This is a very good point and actually out_of_memory() will mark the
dying process as oom victim and put it in the oom reaper's list which
should help further in such situation.

> 
> As it stands, it seems we have dying tasks getting trapped in an
> endless fault->reclaim cycle; with no access to the OOM killer and no
> access to reserves. Presumably this is what's going on here?
> 
> I think we want something like this:

The following patch looks good to me. Let's test this out (hopefully Rik
will be able to find a live impacted machine) and move forward with this
fix.

> 
> diff --git a/mm/memcontrol.c b/mm/memcontrol.c
> index 53db98d2c4a1..be6b6e72bde5 100644
> --- a/mm/memcontrol.c
> +++ b/mm/memcontrol.c
> @@ -1596,11 +1596,7 @@ static bool mem_cgroup_out_of_memory(struct mem_cgroup *memcg, gfp_t gfp_mask,
>  	if (mem_cgroup_margin(memcg) >= (1 << order))
>  		goto unlock;
>  
> -	/*
> -	 * A few threads which were not waiting at mutex_lock_killable() can
> -	 * fail to bail out. Therefore, check again after holding oom_lock.
> -	 */
> -	ret = task_is_dying() || out_of_memory(&oc);
> +	ret = out_of_memory(&oc);
>  
>  unlock:
>  	mutex_unlock(&oom_lock);
> @@ -2198,6 +2194,9 @@ int try_charge_memcg(struct mem_cgroup *memcg, gfp_t gfp_mask,
>  	if (unlikely(current->flags & PF_MEMALLOC))
>  		goto force;
>  
> +	if (unlikely(tsk_is_oom_victim(current)))
> +		goto force;
> +
>  	if (unlikely(task_in_memcg_oom(current)))
>  		goto nomem;
>

Yosry Ahmed Dec. 12, 2024, 9:41 p.m. UTC | #10

On Thu, Dec 12, 2024 at 1:35 PM Shakeel Butt <shakeel.butt@linux.dev> wrote:
>
> On Thu, Dec 12, 2024 at 01:30:12PM -0500, Johannes Weiner wrote:
> > On Thu, Dec 12, 2024 at 09:06:25AM -0800, Yosry Ahmed wrote:
> > > On Thu, Dec 12, 2024 at 8:58 AM Rik van Riel <riel@surriel.com> wrote:
> > > >
> > > > A task already in exit can get stuck trying to allocate pages, if its
> > > > cgroup is at the memory.max limit, the cgroup is using zswap, but
> > > > zswap writeback is enabled, and the remaining memory in the cgroup is
> > > > not compressible.
> > > >
> > > > This seems like an unlikely confluence of events, but it can happen
> > > > quite easily if a cgroup is OOM killed due to exceeding its memory.max
> > > > limit, and all the tasks in the cgroup are trying to exit simultaneously.
> > > >
> > > > When this happens, it can sometimes take hours for tasks to exit,
> > > > as they are all trying to squeeze things into zswap to bring the group's
> > > > memory consumption below memory.max.
> > > >
> > > > Allowing these exiting programs to push some memory from their own
> > > > cgroup into swap allows them to quickly bring the cgroup's memory
> > > > consumption below memory.max, and exit in seconds rather than hours.
> > > >
> > > > Signed-off-by: Rik van Riel <riel@surriel.com>
> > >
> > > Thanks for sending a v2.
> > >
> > > I still think maybe this needs to be fixed on the memcg side, at least
> > > by not making exiting tasks try really hard to reclaim memory to the
> > > point where this becomes a problem.
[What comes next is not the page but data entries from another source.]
r2SCAN run on ScZrTaO6 (100) surface (No. 102), film thickness 4.8 Å finished: E_vac − E_VBM = 8.01 eV
HSE06 run on BaCuP2O7 (P-1), neutral O vacancy (site 6 of 7), 44-atom cell (remark: doubtful: two programs disagree under PBEsol) finished: calculated maximum gap around the Fermi energy = 2.533 eV, calculated ε(lowest unoccupied) − ε(highest occupied) = 2.533 eV, total spin magnetic moment of the cell = 4 μB
PBE0 run on Cd2OS (No. 122), P at the S position (P_{S}), 25% P substitution (remark: doubtful: the run may have ended in a false, metastable or unconverged electronic or spin state) finished: calculated ε(lowest unoccupied) − ε(highest occupied) = 0.000 eV
r²SCAN+D3(BJ) run on Sc5S7 (No. 12), neutral S monovacancy (V_{S}) (site 4 of 4), calculated in a cell of 36 atoms finished: near-Fermi-level density of states (DOS, window half-width ≈ 0.4 eV) = 0.302 states/eV per atom
r2SCAN run on CrCo8 (I4/mmm), Ni substituting for Co (next to 11 Co and 1 Cr), 1 in 24 (remark: doubtful: the cells may be in different spin or electronic states, so their differences needn't come from the stated change) finished: lattice parameter along the a axis = 7.493 Å, unit cell dimension c = 3.523 Å, mean dopant–neighbour distance over the 12 closest atoms = 2.493 Å, relative change in volume per atom = -1.575 %
HSE06 run on Ni5InP (No. 123), Ag at the Ni position (Ag_{Ni}) (12-fold site), substituted fraction x = 1/20 finished: energy of substitution = 0.91 eV
LDA run on ordered Hg0.75Zn0.25Te (No. 7) finished: average volume per atom = 31.1 Å3/atom
RS-DDH run on MgAgCl3 (No. 148), neutral Ag monovacancy (V_{Ag}), calculated in a cell of 40 atoms (remark: doubtful: the run may have ended in a false, metastable or unconverged electronic or spin state) finished: calculated maximum gap around the Fermi energy = 4.710 eV, calculated ε(lowest unoccupied) − ε(highest occupied) = 0.000 eV, largest atomic spin magnetic moment = 0.238 μB
r2SCAN run on GdOs2Si2 (No. 139) (remark: doubtful: it includes the strain energy of another functional's geometry) finished: E_f = -0.76 eV atom⁻¹
r2SCAN run on Ni4Si (110) surface (No. 87), film thickness 7.7 Å finished: near-Fermi-level density of states (DOS, window half-width ≈ 0.2 eV) = 1.200 states/eV per atom
AM05 run on LaCoC2 (010) surface (No. 9), film thickness 8.1 Å finished: electron affinity (EA) = 2.55 eV
PBEsol run on SrMg5 (P6/mmm), neutral Mg-on-Sr antisite, 72-atom cell finished: near-Fermi-level density of states (DOS, window half-width ≈ 0.4 eV) = 0.583 states/eV per atom
HSE06 run on Y2AgSe (No. 63) finished: near-Fermi-level density of states (DOS, window half-width ≈ 0.2 eV) = 0.444 states/eV per atom
HSE06 run on β1-K2UF6 (remark: doubtful: it includes the strain energy of another functional's geometry) finished: E_f = -3.62 eV atom⁻¹
LDA run on CrSiTe3 (No. 148), two-dimensional structure, 1-layer finished: largest atomic spin magnetic moment = 2.854 μB
r²SCAN+rVV10 run on HfCoNiSi3 (No. 160), Au at the Ni position (Au_{Ni}), substituted fraction x = 1/4 finished: energy of substitution = 1.03 eV
PBEsol run on HgPb2Br4 (001) surface (No. 12), film thickness 7.2 Å finished: electron affinity (EA) = 4.65 eV
evGW@r²SCAN run on Rb3NbSe3Te (R3m) finished: calculated maximum gap around the Fermi energy = 3.909 eV, calculated ε(lowest unoccupied) − ε(highest occupied) = 3.909 eV
PBEsol run on Hg8S6TeSe (No. 6) finished: E_f = -0.21 eV atom⁻¹
r2SCAN run on Rh2Ga5 (001) surface (No. 15), film thickness 3.6 Å (remark: doubtful: it includes the strain energy of another functional's geometry) finished: surface energy σ = 1.21 J/m2
HSE06 run on orthorhombic CaGe2O5, Cr at the Ge position (Cr_{Ge}) (6-fold site), substituted fraction x = 1/8 finished: calculated maximum gap around the Fermi energy = 2.578 eV, calculated ε(lowest unoccupied) − ε(highest occupied) = 2.578 eV, total spin magnetic moment of the cell = 2 μB, largest atomic spin magnetic moment = 1.791 μB
HSE06 run on RhNi2Te6 (P-31m), (10-10) surface, 5.8 Å film (remark: doubtful: it includes the strain energy of another functional's geometry) finished: surface energy σ = 0.71 J/m2
LDA (VWN) run on RbKGa2H2 (Cm) finished: calculated energy gap = 0.00 eV
r²SCAN+D4 run on K2BaThS4 (No. 10), Cl at the S position (Cl_{S}) (next to 2 Ba, 3 K and 1 Th), substituted fraction x = 1/16 finished: energy of substitution = 0.31 eV
PET-MAD-S 1.6 (machine-learned potential) run on In2GaAl2N5 (No. 119), neutral Al antisite on the In site (Al_{In}), 50-atom supercell, elemental reference states finished: ΔE_f = -3.07 eV
HSE06 run on BaIn3Bi2 (110) surface (No. 12), film thickness 5.3 Å (remark: doubtful: it includes the strain energy of another functional's geometry) finished: surface energy σ = 0.34 J/m2
HSE06 run on Co4PtNi (11-20) surface (No. 191), film thickness 6.0 Å (remark: doubtful: it includes the strain energy of another functional's geometry) finished: surface energy σ = 1.72 J/m2
r2SCAN run on Ag6Cu (I4/mmm), neutral Ag vacancy (site 2 of 3), 35-atom cell finished: average outward displacement of the defect's nearest neighbors = -0.033 Å, largest atomic shift in the host crystal = 0.038 Å
HISS run on CoPdNi3 (010) surface (No. 8), film thickness 7.6 Å (remark: doubtful: it includes the strain energy of another functional's geometry) finished: surface energy σ = 1.36 J/m2
SevenNet-0 (machine-learned potential) run on ScFeCo2C (P4/mmm), Ni substituting for Co, 1 in 12 finished: energy of substitution = -0.19 eV
LDA run on Mg3Ge2 (No. 127) finished: near-Fermi-level density of states (DOS, window half-width ≈ 0.4 eV) = 0.288 states/eV per atom
HSE06 run on MgPtIn (F-43m), (110) surface, 11.1 Å film (remark: doubtful: it includes the strain energy of another functional's geometry) finished: surface energy σ = 0.94 J/m2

IIUC there could be other reasons
> > > why reclaim may take too long, but maybe not as pathological as this
> > > case to be fair. I will let the memcg maintainers chime in for this.
> > >
> > > If there's a fundamental reason why this cannot be fixed on the memcg
> > > side, I don't object to this change.
> > >
> > > Nhat, any objections on your end? I think your fleet workloads were
> > > the first users of this interface. Does this break their expectations?
> >
> > Yes, I don't think we can do this, unfortunately :( There can be a
> > variety of reasons for why a user might want to prohibit disk swap for
> > a certain cgroup, and we can't assume it's okay to make exceptions.
> >
> > There might also not *be* any disk swap to overflow into after Nhat's
> > virtual swap patches. Presumably zram would still have the issue too.
>
> Very good points.
>
> >
> > So I'm also inclined to think this needs a reclaim/memcg-side fix. We
> > have a somewhat tumultous history of policy in that space:
> >
> > commit 7775face207922ea62a4e96b9cd45abfdc7b9840
> > Author: Tetsuo Handa <penguin-kernel@I-love.SAKURA.ne.jp>
> > Date:   Tue Mar 5 15:46:47 2019 -0800
> >
> >     memcg: killed threads should not invoke memcg OOM killer
> >
> > allowed dying tasks to simply force all charges and move on. This
> > turned out to be too aggressive; there were instances of exiting,
> > uncontained memcg tasks causing global OOMs. This lead to that:
> >
> > commit a4ebf1b6ca1e011289677239a2a361fde4a88076
> > Author: Vasily Averin <vasily.averin@linux.dev>
> > Date:   Fri Nov 5 13:38:09 2021 -0700
> >
> >     memcg: prohibit unconditional exceeding the limit of dying tasks
> >
> > which reverted the bypass rather thoroughly. Now NO dying tasks, *not
> > even OOM victims*, can force charges. I am not sure this is correct,
> > either:
> >
> > If we return -ENOMEM to an OOM victim in a fault, the fault handler
> > will re-trigger OOM, which will find the existing OOM victim and do
> > nothing, then restart the fault. This is a memory deadlock. The page
> > allocator gives OOM victims access to reserves for that reason.
> >
> > Actually, it looks even worse. For some reason we're not triggering
> > OOM from dying tasks:
> >
> >         ret = task_is_dying() || out_of_memory(&oc);
> >
> > Even though dying tasks are in no way privileged or allowed to exit
> > expediently. Why shouldn't they trigger the OOM killer like anybody
> > else trying to allocate memory?
>
> This is a very good point and actually out_of_memory() will mark the
> dying process as oom victim and put it in the oom reaper's list which
> should help further in such situation.
>
> >
> > As it stands, it seems we have dying tasks getting trapped in an
> > endless fault->reclaim cycle; with no access to the OOM killer and no
> > access to reserves. Presumably this is what's going on here?
> >
> > I think we want something like this:
>
> The following patch looks good to me. Let's test this out (hopefully Rik
> will be able to find a live impacted machine) and move forward with this
> fix.

I agree with this too. As Shakeel mentioned, this seemed like a
stopgap and not an actual fix for the underlying problem. Johannes
further outlined how the stopgap can be problematic.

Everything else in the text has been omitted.